Task objective — For this exercise, reproduce the entries below exactly, but only from the line containing "SmCu2O4 [C2/c]; PBE" through the line containing "Simulation summary", both included.
━━━
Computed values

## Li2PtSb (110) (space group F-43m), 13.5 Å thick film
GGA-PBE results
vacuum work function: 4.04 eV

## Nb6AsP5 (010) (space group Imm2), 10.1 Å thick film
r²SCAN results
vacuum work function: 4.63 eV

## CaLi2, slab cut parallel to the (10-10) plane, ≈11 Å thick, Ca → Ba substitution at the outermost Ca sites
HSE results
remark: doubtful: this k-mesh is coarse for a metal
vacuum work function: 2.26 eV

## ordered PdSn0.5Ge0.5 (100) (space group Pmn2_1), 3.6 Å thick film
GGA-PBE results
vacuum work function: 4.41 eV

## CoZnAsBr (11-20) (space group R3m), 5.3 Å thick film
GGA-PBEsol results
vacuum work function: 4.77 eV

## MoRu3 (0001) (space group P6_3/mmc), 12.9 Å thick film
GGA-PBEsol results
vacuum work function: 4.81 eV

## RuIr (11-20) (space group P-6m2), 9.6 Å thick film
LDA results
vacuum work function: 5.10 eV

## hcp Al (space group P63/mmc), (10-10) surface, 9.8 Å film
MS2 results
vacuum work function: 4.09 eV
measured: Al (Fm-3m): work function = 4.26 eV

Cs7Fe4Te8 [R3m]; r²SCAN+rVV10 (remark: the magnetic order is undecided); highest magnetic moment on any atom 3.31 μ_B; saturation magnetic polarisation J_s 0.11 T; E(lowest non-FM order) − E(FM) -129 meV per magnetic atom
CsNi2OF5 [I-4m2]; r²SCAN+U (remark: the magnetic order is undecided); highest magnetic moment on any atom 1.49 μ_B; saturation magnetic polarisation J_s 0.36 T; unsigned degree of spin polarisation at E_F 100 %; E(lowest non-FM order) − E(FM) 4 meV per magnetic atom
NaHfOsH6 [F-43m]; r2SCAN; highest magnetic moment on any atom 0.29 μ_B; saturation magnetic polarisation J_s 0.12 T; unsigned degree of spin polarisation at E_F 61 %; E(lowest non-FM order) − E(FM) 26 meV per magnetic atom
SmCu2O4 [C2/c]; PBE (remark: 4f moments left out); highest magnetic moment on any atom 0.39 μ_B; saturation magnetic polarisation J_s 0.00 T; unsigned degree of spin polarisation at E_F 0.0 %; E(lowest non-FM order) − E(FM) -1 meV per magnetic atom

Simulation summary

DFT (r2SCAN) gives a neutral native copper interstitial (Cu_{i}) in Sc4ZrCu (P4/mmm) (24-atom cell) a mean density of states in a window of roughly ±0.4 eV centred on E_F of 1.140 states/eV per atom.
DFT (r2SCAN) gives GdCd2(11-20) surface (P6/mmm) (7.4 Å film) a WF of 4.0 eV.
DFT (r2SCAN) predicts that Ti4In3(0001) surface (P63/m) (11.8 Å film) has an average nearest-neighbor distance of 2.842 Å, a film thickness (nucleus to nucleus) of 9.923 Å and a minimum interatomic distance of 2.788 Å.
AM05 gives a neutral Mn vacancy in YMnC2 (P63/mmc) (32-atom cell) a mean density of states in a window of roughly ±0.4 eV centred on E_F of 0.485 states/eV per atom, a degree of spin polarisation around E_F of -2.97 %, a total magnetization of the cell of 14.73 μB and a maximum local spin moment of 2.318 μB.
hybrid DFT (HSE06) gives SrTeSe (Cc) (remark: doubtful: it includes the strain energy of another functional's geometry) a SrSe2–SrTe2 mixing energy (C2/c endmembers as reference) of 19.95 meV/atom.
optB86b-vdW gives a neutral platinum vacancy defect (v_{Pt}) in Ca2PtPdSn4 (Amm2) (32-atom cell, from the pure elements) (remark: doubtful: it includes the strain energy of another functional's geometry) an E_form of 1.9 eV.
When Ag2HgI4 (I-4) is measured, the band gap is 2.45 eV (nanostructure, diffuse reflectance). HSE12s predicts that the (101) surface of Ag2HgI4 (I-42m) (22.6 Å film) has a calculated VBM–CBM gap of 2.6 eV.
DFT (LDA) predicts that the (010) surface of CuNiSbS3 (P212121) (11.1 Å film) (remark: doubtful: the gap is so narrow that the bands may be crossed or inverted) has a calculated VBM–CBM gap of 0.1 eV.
━━━
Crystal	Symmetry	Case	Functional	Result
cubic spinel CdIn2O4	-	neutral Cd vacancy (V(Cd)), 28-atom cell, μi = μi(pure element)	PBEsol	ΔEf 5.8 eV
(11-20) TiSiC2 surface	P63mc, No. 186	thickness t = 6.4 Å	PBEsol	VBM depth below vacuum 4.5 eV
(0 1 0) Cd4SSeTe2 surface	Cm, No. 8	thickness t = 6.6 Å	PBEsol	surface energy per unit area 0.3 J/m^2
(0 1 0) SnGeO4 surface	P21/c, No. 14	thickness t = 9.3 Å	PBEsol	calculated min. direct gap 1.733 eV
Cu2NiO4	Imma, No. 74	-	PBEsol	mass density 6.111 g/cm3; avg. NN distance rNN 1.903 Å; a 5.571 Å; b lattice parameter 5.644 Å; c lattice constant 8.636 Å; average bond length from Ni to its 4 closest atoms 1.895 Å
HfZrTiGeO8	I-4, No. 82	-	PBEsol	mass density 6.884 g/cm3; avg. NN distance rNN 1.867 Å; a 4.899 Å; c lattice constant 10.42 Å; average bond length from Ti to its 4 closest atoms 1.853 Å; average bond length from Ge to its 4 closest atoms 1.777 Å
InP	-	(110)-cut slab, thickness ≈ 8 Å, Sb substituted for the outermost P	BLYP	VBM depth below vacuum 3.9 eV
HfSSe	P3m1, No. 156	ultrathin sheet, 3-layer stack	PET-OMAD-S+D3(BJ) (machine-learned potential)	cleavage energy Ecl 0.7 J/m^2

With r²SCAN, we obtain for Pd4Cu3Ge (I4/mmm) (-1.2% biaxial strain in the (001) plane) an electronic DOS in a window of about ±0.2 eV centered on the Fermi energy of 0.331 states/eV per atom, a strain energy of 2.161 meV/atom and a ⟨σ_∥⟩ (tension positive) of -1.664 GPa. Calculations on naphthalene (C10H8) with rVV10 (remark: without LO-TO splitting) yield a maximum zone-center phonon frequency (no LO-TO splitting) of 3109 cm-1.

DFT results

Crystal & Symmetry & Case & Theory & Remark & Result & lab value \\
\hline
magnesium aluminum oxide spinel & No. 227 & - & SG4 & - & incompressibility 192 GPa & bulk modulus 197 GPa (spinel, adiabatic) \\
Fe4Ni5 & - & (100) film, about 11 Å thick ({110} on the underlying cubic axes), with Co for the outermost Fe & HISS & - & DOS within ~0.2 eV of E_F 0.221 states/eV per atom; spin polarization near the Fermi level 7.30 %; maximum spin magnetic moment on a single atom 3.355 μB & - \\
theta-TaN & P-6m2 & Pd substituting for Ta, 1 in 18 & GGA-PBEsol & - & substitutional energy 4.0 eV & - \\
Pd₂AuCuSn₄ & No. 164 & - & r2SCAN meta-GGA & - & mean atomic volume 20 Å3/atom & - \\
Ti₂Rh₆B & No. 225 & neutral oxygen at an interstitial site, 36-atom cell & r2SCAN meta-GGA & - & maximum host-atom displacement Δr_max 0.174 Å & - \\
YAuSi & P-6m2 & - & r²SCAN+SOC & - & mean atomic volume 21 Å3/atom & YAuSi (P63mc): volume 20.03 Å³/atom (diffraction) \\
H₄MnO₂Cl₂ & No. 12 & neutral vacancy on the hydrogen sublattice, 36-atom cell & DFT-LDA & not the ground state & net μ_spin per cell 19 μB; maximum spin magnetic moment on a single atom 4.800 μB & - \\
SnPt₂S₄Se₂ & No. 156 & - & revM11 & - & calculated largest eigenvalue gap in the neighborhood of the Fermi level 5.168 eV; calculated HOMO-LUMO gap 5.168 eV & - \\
━━━
Reply to the task —
SmCu2O4 [C2/c]; PBE (remark: 4f moments left out); highest magnetic moment on any atom 0.39 μ_B; saturation magnetic polarisation J_s 0.00 T; unsigned degree of spin polarisation at E_F 0.0 %; E(lowest non-FM order) − E(FM) -1 meV per magnetic atom

Simulation summary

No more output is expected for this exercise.